[Exercise directions] Down to the last line, set the entries down again exactly.

=== Given records ===

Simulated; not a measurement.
{"formula": "RhOF", "space_group": "Pmmn", "property": "band gap under pressure", "method": {"name": "r²SCAN+rVV10, from cells of slightly less and more volume with the shape and atoms relaxed, at 0 K", "program": "dft", "known_error": "In our tests of r²SCAN on nine mostly stiff crystals without moments, the gap's dE/d ln V was on average 1.0 eV from the measured one and its dE/dP 7 meV per GPa, though a soft crystal's error per GPa can be many times that."}, "notes": ["Its molecules, chains or layers are only weakly bound to one another, so the modulus, and any slope per GPa, is rough."], "caution": "Some of these results are doubtful; see the notes after them.", "values": {"gap_slope_with_pressure_meV_per_GPa": -11.1, "gap_slope_with_log_volume_eV": 0.76, "least_direct_gap_slope_with_log_volume_eV": 0.76, "hydrostatic_bulk_modulus_GPa": 68.1}, "structure": {"origin_choice": 2, "cell": {"a": 3.087, "b": 4.016, "c": 5.502}, "sites": [["Rh", "2a", 0.25, 0.25, 0.157], ["O", "2b", 0.25, 0.75, 0.0806], ["F", "2b", 0.25, 0.75, 0.6058]], "relaxed_in": "r²SCAN+rVV10", "starting_structure": "a calculated one from the Open Quantum Materials Database"}, "ground_state": {"method": "r²SCAN+rVV10", "program": "dft", "energy_above_hull_meV_per_atom": 65, "band_gap_eV": 0.54, "magnetic_order": "none"}, "notes_on_the_results": {"notes": ["With 2% less and more volume (steps of 0.02 in ln V), and the shape and atoms relaxed, the pressure changes by +1.54 and −1.18 GPa, which is a bulk modulus of 68.1 GPa. Each 1% of volume changes a by 0.11%, b by 0.11% and c by 0.79%.", "The r²SCAN+rVV10 gap changes by −16 meV when squeezed and by +14 meV when stretched, so dE/d ln V is 0.76 eV and dE/dP is −11.1 meV per GPa.", "The gap stays direct, so the least direct gap has nearly the same slope.", "A slope of under 1 eV in the volume is within the method's error, so even its sign is unsure.", "The remaining notes are on the crystal's structure and ground state.", "In our tests on compounds of Rh, Ir, Pd, Pt or Au with oxygen or a halogen, so narrow a gap in r²SCAN+rVV10 was typically 45 to 65% narrower than HSE06's, which may itself be too wide."]}, "run_times": {"this_property": ["r²SCAN+rVV10 relaxation in a fixed cell, 8 runs (6 atoms, 540 k-points): from 5 s (2 steps) to 8 s (4 steps) on 16 vCPUs (AMD EPYC), summing to 54 s.", "r²SCAN+rVV10 single point with band energies, 3 runs (6 atoms, bands at 87 k-points): from 6 s (320 k-points) to 8 s (300 k-points) on 4 vCPUs (AMD EPYC), summing to 22 s.", "Together these used 16 vCPU-minutes."]}}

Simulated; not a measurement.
{"formula": "ZrSe2", "space_group": "P-3m1", "property": "the optical frequencies, with the atoms that move in each", "method": {"name": "lattice dynamics at Γ, starting from the crystal as relaxed in LDA", "program": "our DFT code", "run_in": "LDA", "as_run": ["Our DFT code calculated the vibrations at Γ by perturbation theory in LDA, for the relaxed crystal."], "in_general": "The harmonic frequencies at the zone centre of the primitive cell are calculated in the ground state's own method and magnetic order, for a metal or an insulator. They leave out the longitudinal shift, anharmonicity and the rest of the zone, so they can't show that a crystal is stable. Against 15 or more crystals' measurements, r²SCAN's and HSE06's highest frequency was typically 2 or 3% off, more if soft. Our DFT code gives the force constants, or VASP the forces on displaced atoms, from which our own scripts take them. The scripts impose the crystal's symmetry and the acoustic sum rule, and find the modes."}, "notes": ["Our DFT code calculated the vibrations at Γ by perturbation theory in LDA, for the relaxed crystal."], "structure": {"cell": {"a": 3.694, "c": 5.954}, "sites": [["Zr", "1a", 0, 0, 0], ["Se", "2d", "1/3", "2/3", 0.2659]], "relaxed_in": "LDA", "starting_structure": "a calculated one from the Materials Project"}, "values": {"lowest_optical_vibration_at_Γ_in_cm⁻¹": 116, "highest_vibration_at_Γ_without_the_longitudinal_shift_in_cm⁻¹": 251}, "notes_on_the_results": {"notes": ["Optical vibrations at Γ in cm⁻¹, each with the element that has the largest share of its kinetic energy: 116 (×2, 63% Zr), 147 (×2, 100% Se), 195 (100% Se), 251 (63% Zr).", "Each element's frequency in cm⁻¹, if one of its atoms moved in every primitive cell, all in step, with the other atoms held, as a root mean square over sites and directions: Zr 138 and Se 138. That leaves out the forces between an atom and its own copies, the nearest 3.7 Å away, so an atom that moved alone could be far faster. The root mean square of all the frequencies at Γ, with the three acoustic ones as zero, is 138 cm⁻¹."]}, "run_times": {"this_calculation": ["Our DFT code, LDA DFPT Γ-point phonons with their ground state (3 atoms, 3,564 k-points): 39 s on 16 vCPUs (AMD EPYC)."]}}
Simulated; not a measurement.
{"formula": "Sm3Si2O6Cl5", "space_group": "C2/m", "property": "Bader charges", "method": {"name": "r²SCAN, with Bader's analysis of the density", "program": "our DFT code", "known_error": "In our tests on ten compounds of lanthanides with 4f in the core, our DFT code's charge on the lanthanide was 0.03 to 0.08 e higher than VASP's, and no other element's differed by more."}, "notes": ["Sites are numbered by element in the order of the structure's list, and are given only where an element's atoms differ by 0.05 e or more.", "A Bader charge is not an oxidation state: in a salt it's usually smaller, and in an alloy it also counts how the atoms share the space.", "Our own script averages the atoms' charges, and gives any maximum of the density on a bond between two like atoms of a non-metal or metalloid to those atoms.", "The remaining notes are on the crystal's structure and ground state.", "Sm is calculated as trivalent, with its 4f electrons held in the core, so their moment and levels are left out. Its PAW file is pslibrary's, regenerated with an added f projector that was set by agreement with VASP.", "Sm's empty 4f level may really lie below the conduction band, and narrow the gap.", "The gap in r²SCAN is usually too narrow, unless a real 4f level lies inside it."], "structure": {"cell": {"a": 10.64, "b": 10.579, "c": 11.913, "beta": 103.1}, "sites": [["Sm", "4e", 0.25, 0.25, 0], ["Sm", "8j", 0.1665, 0.248, 0.6687], ["Si", "8j", 0.036, 0.1445, 0.1419], ["O", "4g", 0, 0.1465, 0], ["O", "4i", 0.0464, 0, 0.1865], ["O", "8j", 0.086, 0.2155, 0.828], ["O", "8j", 0.1736, 0.2147, 0.1719], ["Cl", "4i", 0.2314, 0, 0.6684], ["Cl", "4i", 0.3157, 0, 0.0036], ["Cl", "4i", 0.3819, 0, 0.3588], ["Cl", "8j", 0.106, 0.2127, 0.4203]], "relaxed_in": "r²SCAN", "starting_structure": "a calculated one from the Materials Project"}, "values": {"mean_charges_e": {"Sm": 2.24, "Si": 3.34, "O": -1.61, "Cl": -0.75}, "charges_of_unlike_sites_e": {"O1": -1.7, "O2": -1.69, "O3": -1.57, "O4": -1.57}, "mean_basin_volumes_Å3": {"Sm": 16.5, "Si": 2.7, "O": 16.4, "Cl": 33.1}}, "ground_state": {"method": "r²SCAN", "program": "our DFT code", "energy_above_hull_meV_per_atom": 12, "magnetic_order_without_4f_moments": "none"}, "notes_on_the_results": {"notes": ["The basins leave out 2% of the cell, where the density is under 0.001 electrons per bohr³."]}, "run_times": {"this_property": ["Our DFT code, r²SCAN single point with Bader charges (32 atoms, 72 k-points): 24 s on 16 vCPUs (AMD EPYC)."]}}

===

[Expected output]
Simulated; not a measurement.
{"formula": "RhOF", "space_group": "Pmmn", "property": "band gap under pressure", "method": {"name": "r²SCAN+rVV10, from cells of slightly less and more volume with the shape and atoms relaxed, at 0 K", "program": "dft", "known_error": "In our tests of r²SCAN on nine mostly stiff crystals without moments, the gap's dE/d ln V was on average 1.0 eV from the measured one and its dE/dP 7 meV per GPa, though a soft crystal's error per GPa can be many times that."}, "notes": ["Its molecules, chains or layers are only weakly bound to one another, so the modulus, and any slope per GPa, is rough."], "caution": "Some of these results are doubtful; see the notes after them.", "values": {"gap_slope_with_pressure_meV_per_GPa": -11.1, "gap_slope_with_log_volume_eV": 0.76, "least_direct_gap_slope_with_log_volume_eV": 0.76, "hydrostatic_bulk_modulus_GPa": 68.1}, "structure": {"origin_choice": 2, "cell": {"a": 3.087, "b": 4.016, "c": 5.502}, "sites": [["Rh", "2a", 0.25, 0.25, 0.157], ["O", "2b", 0.25, 0.75, 0.0806], ["F", "2b", 0.25, 0.75, 0.6058]], "relaxed_in": "r²SCAN+rVV10", "starting_structure": "a calculated one from the Open Quantum Materials Database"}, "ground_state": {"method": "r²SCAN+rVV10", "program": "dft", "energy_above_hull_meV_per_atom": 65, "band_gap_eV": 0.54, "magnetic_order": "none"}, "notes_on_the_results": {"notes": ["With 2% less and more volume (steps of 0.02 in ln V), and the shape and atoms relaxed, the pressure changes by +1.54 and −1.18 GPa, which is a bulk modulus of 68.1 GPa. Each 1% of volume changes a by 0.11%, b by 0.11% and c by 0.79%.", "The r²SCAN+rVV10 gap changes by −16 meV when squeezed and by +14 meV when stretched, so dE/d ln V is 0.76 eV and dE/dP is −11.1 meV per GPa.", "The gap stays direct, so the least direct gap has nearly the same slope.", "A slope of under 1 eV in the volume is within the method's error, so even its sign is unsure.", "The remaining notes are on the crystal's structure and ground state.", "In our tests on compounds of Rh, Ir, Pd, Pt or Au with oxygen or a halogen, so narrow a gap in r²SCAN+rVV10 was typically 45 to 65% narrower than HSE06's, which may itself be too wide."]}, "run_times": {"this_property": ["r²SCAN+rVV10 relaxation in a fixed cell, 8 runs (6 atoms, 540 k-points): from 5 s (2 steps) to 8 s (4 steps) on 16 vCPUs (AMD EPYC), summing to 54 s.", "r²SCAN+rVV10 single point with band energies, 3 runs (6 atoms, bands at 87 k-points): from 6 s (320 k-points) to 8 s (300 k-points) on 4 vCPUs (AMD EPYC), summing to 22 s.", "Together these used 16 vCPU-minutes."]}}

Simulated; not a measurement.
{"formula": "ZrSe2", "space_group": "P-3m1", "property": "the optical frequencies, with the atoms that move in each", "method": {"name": "lattice dynamics at Γ, starting from the crystal as relaxed in LDA", "program": "our DFT code", "run_in": "LDA", "as_run": ["Our DFT code calculated the vibrations at Γ by perturbation theory in LDA, for the relaxed crystal."], "in_general": "The harmonic frequencies at the zone centre of the primitive cell are calculated in the ground state's own method and magnetic order, for a metal or an insulator. They leave out the longitudinal shift, anharmonicity and the rest of the zone, so they can't show that a crystal is stable. Against 15 or more crystals' measurements, r²SCAN's and HSE06's highest frequency was typically 2 or 3% off, more if soft. Our DFT code gives the force constants, or VASP the forces on displaced atoms, from which our own scripts take them. The scripts impose the crystal's symmetry and the acoustic sum rule, and find the modes."}, "notes": ["Our DFT code calculated the vibrations at Γ by perturbation theory in LDA, for the relaxed crystal."], "structure": {"cell": {"a": 3.694, "c": 5.954}, "sites": [["Zr", "1a", 0, 0, 0], ["Se", "2d", "1/3", "2/3", 0.2659]], "relaxed_in": "LDA", "starting_structure": "a calculated one from the Materials Project"}, "values": {"lowest_optical_vibration_at_Γ_in_cm⁻¹": 116, "highest_vibration_at_Γ_without_the_longitudinal_shift_in_cm⁻¹": 251}, "notes_on_the_results": {"notes": ["Optical vibrations at Γ in cm⁻¹, each with the element that has the largest share of its kinetic energy: 116 (×2, 63% Zr), 147 (×2, 100% Se), 195 (100% Se), 251 (63% Zr).", "Each element's frequency in cm⁻¹, if one of its atoms moved in every primitive cell, all in step, with the other atoms held, as a root mean square over sites and directions: Zr 138 and Se 138. That leaves out the forces between an atom and its own copies, the nearest 3.7 Å away, so an atom that moved alone could be far faster. The root mean square of all the frequencies at Γ, with the three acoustic ones as zero, is 138 cm⁻¹."]}, "run_times": {"this_calculation": ["Our DFT code, LDA DFPT Γ-point phonons with their ground state (3 atoms, 3,564 k-points): 39 s on 16 vCPUs (AMD EPYC)."]}}
Simulated; not a measurement.
{"formula": "Sm3Si2O6Cl5", "space_group": "C2/m", "property": "Bader charges", "method": {"name": "r²SCAN, with Bader's analysis of the density", "program": "our DFT code", "known_error": "In our tests on ten compounds of lanthanides with 4f in the core, our DFT code's charge on the lanthanide was 0.03 to 0.08 e higher than VASP's, and no other element's differed by more."}, "notes": ["Sites are numbered by element in the order of the structure's list, and are given only where an element's atoms differ by 0.05 e or more.", "A Bader charge is not an oxidation state: in a salt it's usually smaller, and in an alloy it also counts how the atoms share the space.", "Our own script averages the atoms' charges, and gives any maximum of the density on a bond between two like atoms of a non-metal or metalloid to those atoms.", "The remaining notes are on the crystal's structure and ground state.", "Sm is calculated as trivalent, with its 4f electrons held in the core, so their moment and levels are left out. Its PAW file is pslibrary's, regenerated with an added f projector that was set by agreement with VASP.", "Sm's empty 4f level may really lie below the conduction band, and narrow the gap.", "The gap in r²SCAN is usually too narrow, unless a real 4f level lies inside it."], "structure": {"cell": {"a": 10.64, "b": 10.579, "c": 11.913, "beta": 103.1}, "sites": [["Sm", "4e", 0.25, 0.25, 0], ["Sm", "8j", 0.1665, 0.248, 0.6687], ["Si", "8j", 0.036, 0.1445, 0.1419], ["O", "4g", 0, 0.1465, 0], ["O", "4i", 0.0464, 0, 0.1865], ["O", "8j", 0.086, 0.2155, 0.828], ["O", "8j", 0.1736, 0.2147, 0.1719], ["Cl", "4i", 0.2314, 0, 0.6684], ["Cl", "4i", 0.3157, 0, 0.0036], ["Cl", "4i", 0.3819, 0, 0.3588], ["Cl", "8j", 0.106, 0.2127, 0.4203]], "relaxed_in": "r²SCAN", "starting_structure": "a calculated one from the Materials Project"}, "values": {"mean_charges_e": {"Sm": 2.24, "Si": 3.34, "O": -1.61, "Cl": -0.75}, "charges_of_unlike_sites_e": {"O1": -1.7, "O2": -1.69, "O3": -1.57, "O4": -1.57}, "mean_basin_volumes_Å3": {"Sm": 16.5, "Si": 2.7, "O": 16.4, "Cl": 33.1}}, "ground_state": {"method": "r²SCAN", "program": "our DFT code", "energy_above_hull_meV_per_atom": 12, "magnetic_order_without_4f_moments": "none"}, "notes_on_the_results": {"notes": ["The basins leave out 2% of the cell, where the density is under 0.001 electrons per bohr³."]}, "run_times": {"this_property": ["Our DFT code, r²SCAN single point with Bader charges (32 atoms, 72 k-points): 24 s on 16 vCPUs (AMD EPYC)."]}}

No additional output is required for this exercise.